Why Top Gun: Maverick’s Aerial Sequences Look So Real
Tom Cruise & Joseph Kosinski Put A Big Focus On Doing Things Practically

While the original Top Gun features some impressive moments of aerial action, the sequel arguably blows the first film out of the water in this regard. The key members of the Top Gun: Maverick cast, including Miles Teller, Monica Barbaro, Glen Powell, and Lewis Pullman, among others, participated in what they dubbed “Tom Cruise Boot Camp,” which prepared them for the experience of high G-forces. Cruise is already an experienced pilot, and he and Kosinski evidently really wanted to capture the experience of being inside the cockpit for Top Gun: Maverick.

To accomplish this, actors went up in real fighter jets with experienced pilots and lots of cameras in the cockpit. Editor Eddie Hamilton revealed in January 2023 that over 800 hours of footage was captured for Top Gun: Maverick. The real pilots that accompanied the actors and actually piloted the fighter jets certainly put the actors through their paces, and the G-force seen affecting the stars’ faces is all real.
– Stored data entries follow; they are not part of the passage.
O 9.549 1.701 12.564
O 2.836 2.076 12.579
O 0.143 6.919 12.621
O 1.845 9.123 12.569
O 10.068 9.524 12.581
O 7.383 14.338 12.623
O 12.361 2.048 12.663
Al 5.18 5.747 12.683
O 4.656 9.449 12.65
Al 12.424 13.169 12.686
O 6.604 1.676 12.751
O 13.888 9.122 12.782
Al 13.955 1.244 12.897
Al 6.245 8.658 12.901
O 3.718 6.913 13.054
O 10.96 14.34 13.062
O 11.384 7.206 13.182
O 3.63 14.533 13.212
O 6.633 4.754 13.328
O 13.9 12.199 13.327
O 12.699 4.53 13.51
O 6.226 7.059 13.526
O 5.028 11.931 13.479
O 13.466 14.491 13.533
Al 7.81 6.279 13.705
Al 0.114 13.719 13.704
Al 5.409 0.743 13.777
Al 6.63 3.086 13.818
Al 10.835 4.852 13.806
Al 12.663 8.221 13.783
Al 13.906 10.541 13.842
Al 3.256 12.408 13.804
Al 0.683 3.848 13.874
Al 7.873 11.311 13.911
O 14.484 2.515 13.967
O 6.806 9.914 13.964
Al 10.9 10.848 14.032
Al 3.672 3.436 14.059
Al 9.478 2.043 14.304
O 9.106 5.152 14.324
Al 0.346 6.899 14.324
Al 1.808 9.521 14.305
Al 7.551 14.273 14.324
Al 4.855 10.286 14.404
O 1.457 12.649 14.356
O 5.045 2.426 14.5
Al 12.555 2.794 14.46
O 10.791 3.167 14.539
O 12.307 9.889 14.503
O 3.097 10.666 14.525
H 8.689 4.255 14.649
H 1.069 11.732 14.642
O 8.062 2.902 14.791
O 2.054 3.122 14.794
O 0.112 5.216 14.804
O 0.393 10.38 14.808
O 9.282 10.563 14.779
O 1.318 0.077 14.907
O 9.489 0.326 14.88
O 3.953 5.091 14.92
Al 3.511 7.011 14.916
O 13.625 7.226 14.922
O 8.544 7.442 14.936
O 1.791 7.778 14.88
O 11.2 12.504 14.902
O 7.366 12.645 14.933
Al 10.733 14.392 14.928
O 5.924 14.684 14.941
Al 13.166 5.445 15.08
O 4.581 8.553 15.131
O 12.306 1.102 15.172
O 11.386 5.748 15.334
O 3.699 13.194 15.436
Al 8.76 9.065 15.6
Al 1.519 1.647 15.663
Al 5.504 12.984 15.652
Al 9.872 6.529 15.846
Al 2.117 13.919 15.848
O 13.11 3.804 15.942
H 3.984 5.061 15.893
O 5.428 11.138 15.943
H 11.259 12.436 15.87
H 12.698 0.948 16.04
H 4.814 8.494 16.066
H 13.914 3.414 16.345
O 10.291 8.314 16.287
H 6.228 10.713 16.317
O 2.983 0.851 16.427
H 7.576 0.534 16.675
O 3.604 6.741 16.695
O 10.849 14.091 16.691
O 0.325 2.203 16.801
O 7.611 9.567 16.808
H 10.943 8.652 16.899
H 5.76 2.101 17.036
H 3.582 1.132 17.118
H 7.289 2.944 17.215
H 2.889 7.095 17.222
H 1.031 12.362 17.226
O 9.189 5.834 17.267
O 1.367 13.258 17.259
H 10.366 14.668 17.279
H 7.367 8.904 17.457
H 3.892 11.506 17.545
H 0.153 1.659 17.571
H 9.578 5.029 17.605
C 7.397 0.854 17.694
C 6.652 2.18 17.66
C 5.571 13.535 17.691
H 9.395 1.601 17.875
N 6.079 14.644 18.297
C 8.723 0.945 18.433
H 6.072 10.578 18.454
H 8.707 14.795 18.527
C 4.168 11.613 18.591
H 6.369 2.505 18.664
N 4.864 12.918 18.683
H 4.682 9.531 18.787
C 5.131 10.505 18.996
H 2.351 10.697 19.217
H 2.28 12.46 19.234
H 8.605 1.368 19.433
C 2.914 11.602 19.451
C 5.704 14.709 19.619
C 4.943 13.618 19.861
H 5.344 10.557 20.067
H 6.477 0.676 20.266
H 3.15 11.562 20.517
H 4.452 13.296 20.76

While there’s certainly lots of CGI in Top Gun: Maverick, the focus on practical action and doing things for real ultimately makes the flying sequences that much more engaging.
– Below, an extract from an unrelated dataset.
Relaxed structures: InP

The crystal structure of InP was changed from zinc blende to wurtzite, rocksalt, NiAs type or WC type. The composition was held, and the atoms and the lattice relaxed within each structure's symmetry.

InP (P63mc), relaxed in RPBE (GPAW):
{"group": "P6_3mc", "cell": {"a": 4.241, "c": 6.955}, "sites": [["In", "2b", "1/3", "2/3", 0], ["P", "2b", "1/3", "2/3", 0.375]]}

InP (Fm-3m), relaxed in RPBE (GPAW):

The power of the aerial sequences is part of why the Top Gun: Maverick reviews were glowing from critics and audiences alike. The film sports a 96% critics’ score and 99% audience score on Rotten Tomatoes, and the sequel ultimately grossed $1.496 billion at the box office. Though not all of Top Gun: Maverick is accurate to the real-life fighter pilot experience, the film evidently gets G-forces very right.